At Mon, 6 Aug 2007 21:58:29 +0200,
Fons Adriaensen wrote:
On Mon, Aug 06, 2007 at 07:13:12PM +0200, Takashi Iwai wrote:
Then, well, you made it really too dramatic.
Requesting the update to
the latest kernel is a very standard procedure. Otherwise, the
developer cannot start real debugging at all.
Not being a kernel/driver specialist at all, I do have some
difficulty in believing this.
The kernel has to call some routines in the driver, and provide
some services to it. I find it difficult to imagine
- how a kernel bug could affect just one driver and have no
impact on all the others.
A "kernel bug" is too generic wording. In most cases, it's a bug in
other components that a driver depends on. For example, the kernel
memory management, scheduler, ACPI, IRQ handler, etc. are involved
with the sound driver.

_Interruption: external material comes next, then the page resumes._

At the r2SCAN+rVV10 level, the reaction Ru(chd)(CO)3 → C9H7O3Ru* + H* (by C-H scission, with the H going to the surface's N; Ru(chd)(CO)3 = tricarbonyl(1,3-cyclohexadiene)ruthenium) on clean TiN(100) (1.16 nm² surface unit cell) shows a r(H–N) for the bond formed, product structure of 1.04 Å. According to PBE0-D3(BJ)//ωB97X-D3(BJ), the gas-phase ion-pair formation e⁻ + SiOClBr → SiOCl⁺ + Br⁻ + e⁻ (remark: not checked against measurements) has a thermodynamic threshold energy at 0 K of 9.74 eV. According to RPBE, interstitial F diffusion in CaF2-type nickel disilicide (path: the lowest for long-range travel) (remark: not checked against measurements) has a lowest principal component of the activation elastic dipole tensor, transition state minus the orientation average of the ground state (positive if the crystal expands) of -1.5 eV, a ΔP2 (ΔP1 ≤ ΔP2 ≤ ΔP3), principal values of the saddle-point elastic dipole minus the orientation-averaged ground-state dipole, positive = expansive of 8.6 eV and a maximum eigenvalue of the elastic dipole difference P_saddle − ⟨Pgs⟩, with ⟨ ⟩ the average over orientations (positive = expansive) of 13.4 eV. At the r2SCAN-D4//PBE0-D3(BJ) level, the gas-phase reaction Ge(iPrCp)2 → Ge(iPrCp) + iPrCp (remark: not checked against measurements) shows an enthalpy of bond dissociation at 298 K of 248.4 kJ mol⁻¹. According to r2SCAN+rVV10, a free-standing (10-10) film of 6 cation layers cut from wurtzite (P63mc) AlN (2×1 cell, with 2 H2O taken up on each face per 31 Å² cell) (remark: not checked against measurements) has a distance between cation planes 1 and 2, counting inward from the surface (average of top and bottom faces) of 2.700 Å, a distance between cation planes 2 and 3, counting inward from the surface (average of top and bottom faces) of 2.688 Å and a distance between cation planes 3 and 4, counting inward from the surface (average of top and bottom faces) of 2.687 Å. According to r2SCAN+rVV10, one In atom on free-standing monolayer 1H-MoS2 with Re in place of one Mo (remark: this method missed its lab check) has a binding energy at the global-minimum site with respect to the free atom, positive if bound of 1.67 eV, an ETS − E_free atom for penetration through the sheet of 4.20 eV, an energy change on moving one In atom from the bulk to its most stable site of 0.97 eV, an energy relative to bulk In at the transition state for passing through of 6.84 eV, an energy at the global minimum site vs. adatom on the pristine sheet of -0.27 eV and an ETS for penetration vs. adatom on the pristine sheet of 5.60 eV. According to ωB97M-V/C-PCM//B3LYP-D4, the formation of SiF(NHSiH₃)₂(OP(O)(OH)₂) and SiH₃(NH₂) from SiF(NHSiH₃)₃ and H₃PO₄ in water (undissociated solutes at 1 mol L⁻¹ in pure water, no explicit solvent molecules) (remark: checked against only a few measurements) has a free energy of reaction ΔGr (T = 25 °C) of -28.7 kJ mol⁻¹. According to r2SCAN with HSE06 band edges, Bᵢ in sinoite (disilicon dinitride oxide) (remark: a lower state may be missing) has a highest stable charge state of 3 e. According to PBEsol at r2SCAN's lattice, P_N in β-trisilicon tetranitride (0 charge state, slightly distorted from Cs to C1 symmetry) has an interatomic distance d_P–Si from the defect P, averaged over 3 adjacent Si atoms of 2.112 Å. At the scalar-relativistic r2SCAN level, an isolated system of one neutral phosphorus atom and one neutral lead atom (energetically most favorable electronic state identified) shows an energy of the highest occupied orbital at an internuclear distance of 1.3 Å of -4.34 eV, an energy of the highest occupied orbital at an internuclear distance of 1.4 Å of -4.67 eV, an energy of the highest occupied orbital at an internuclear distance of 1.5 Å of -5.02 eV, an energy of the highest occupied orbital at an internuclear distance of 1.6 Å of -5.37 eV, an energy of the highest occupied orbital at an internuclear distance of 1.8 Å of -5.98 eV and an energy of the highest occupied orbital at an internuclear distance of 2 Å of -6.01 eV. At the r2SCAN meta-GGA level, SnO₂:Cl (P42/mnm, 3.12% of the O sublattice, [Cl] = 1.7×10²¹ cm⁻³) (neutral dopants in a periodic supercell, undoped r2SCAN lattice parameters, C2v site symmetry, without SOC) (remark: not checked against measurements) shows a calculated intrinsic band gap of the host material of 1.787 eV. According to harmonic transition-state theory on optB88-vdW//rev-vdW-DF2, the reaction CH3CH2CH3* → CH3CH2CH2* + H* on Rh(211) (remark: the same calculation in rev-vdW-DF2 missed its lab check on barriers) has a log10(kf/s⁻¹) at 200 °C of 8.7, a log10(kf/s⁻¹) at 300 °C of 9.4, a log10(kf/s⁻¹) at 400 °C of 9.9, a log10 of the reverse reaction rate per site in s⁻¹ at unit coverages and 300 °C of 6.8 and a log10 of the reactive sticking coefficient at 300 °C of -1.6. At the LAK on r2SCAN geometries level, an In atom (with a share of the trapped electrons; neighbours O at 2.14 and 2.20 Å; nearest metal Zn at 2.62 Å; 3.81 Å from the defect) at an O vacancy holding one H (charge -1; as H on metal; the missing O was bonded to 1 Ga and 2 Zn; nearest metals Ga at 1.9 Å, Zn at 2.0 Å, Zn at 2.5 Å, Zn at 3.5 Å and Zn at 3.6 Å) in amorphous 1:1:4 indium-gallium-zinc oxide (remark: such values missed their lab check, which had only other elements; a learned potential made the glass; metals trap two of the electrons, and in HSE06 such forms are almost never as stable as charge +1; includes a lasting rearrangement of the glass) shows a C_Q(¹¹⁵In) of 467 MHz and an asymmetry parameter η of the electric field gradient tensor of 0.78. According to DFT-LDA, Y-substituted rutile TiO₂ (8-f.u. supercell, 2 Y_Ti, 1 oxygen vacancy) (most stable of the arrangements considered, (110) epilayer, 0% equibiaxial strain, symmetry Imm2, ideal rutile lattice directions (a ≤ b), one domain at 0 K, strain held constant) (remark: the same calculation in r2SCAN+rVV10 missed its lab check; for one orientation of the dopants; undoped rutile TiO2 comes out much too soft) has a relative permittivity normal to the film between −1 and +1 MV/cm of 13.9, an out-of-plane ΔP at 1 MV/cm of 1.15 μC/cm² and an energy-storage density W at 1 MV/cm normal to the film of 0.57 J/cm³. At the LAK on r2SCAN geometries level, a Zn atom (bonded to 3 O; to 4 O without the defect; 3.86 Å from the defect) at interstitial H (charge -1; as a hydroxyl; nearest metals Ga at 2.4 Å, Zn at 2.5 Å, Zn at 2.5 Å, In at 2.6 Å and In at 3.1 Å) in low-density a-InGaZnO₄ model with ρ = 5.24 g·cm⁻³ (remark: such values missed their lab check; a learned potential made the glass; metals trap two of the electrons, and in HSE06 such forms are almost never as stable as charge +1; includes a lasting rearrangement of the glass) shows a ⁶⁷Zn quadrupole coupling constant (C_Q) of -16.1 MHz. According to PBE0-D3(BJ), gaseous W(PF3)4 has a shortest W-P distance, centre to ligand of 2.217 Å, a d_max(W-P), center to ligand of 2.339 Å, an IAO partial charge of the central W atom of -0.51 e and a Bader partial charge on the W centre of 0.71 e.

If one of them is broken, the driver doesn't
work.
- that if there's anything wrong with these
interfaces a system
could work at all,
The kernel-internal inteface has been _always_ changed from kernel
version to version.
I assume most drivers are using the same interfaces to
the
kernel, and the same services, and that these are relatively
stable.
That's not true at all :) It's one of the reasons you get thousands
of patches at each kernel version up.
Don't get me wrong: the kernel <-> user-space API is (mostly) stable
over all versions. But the kernel internal is different.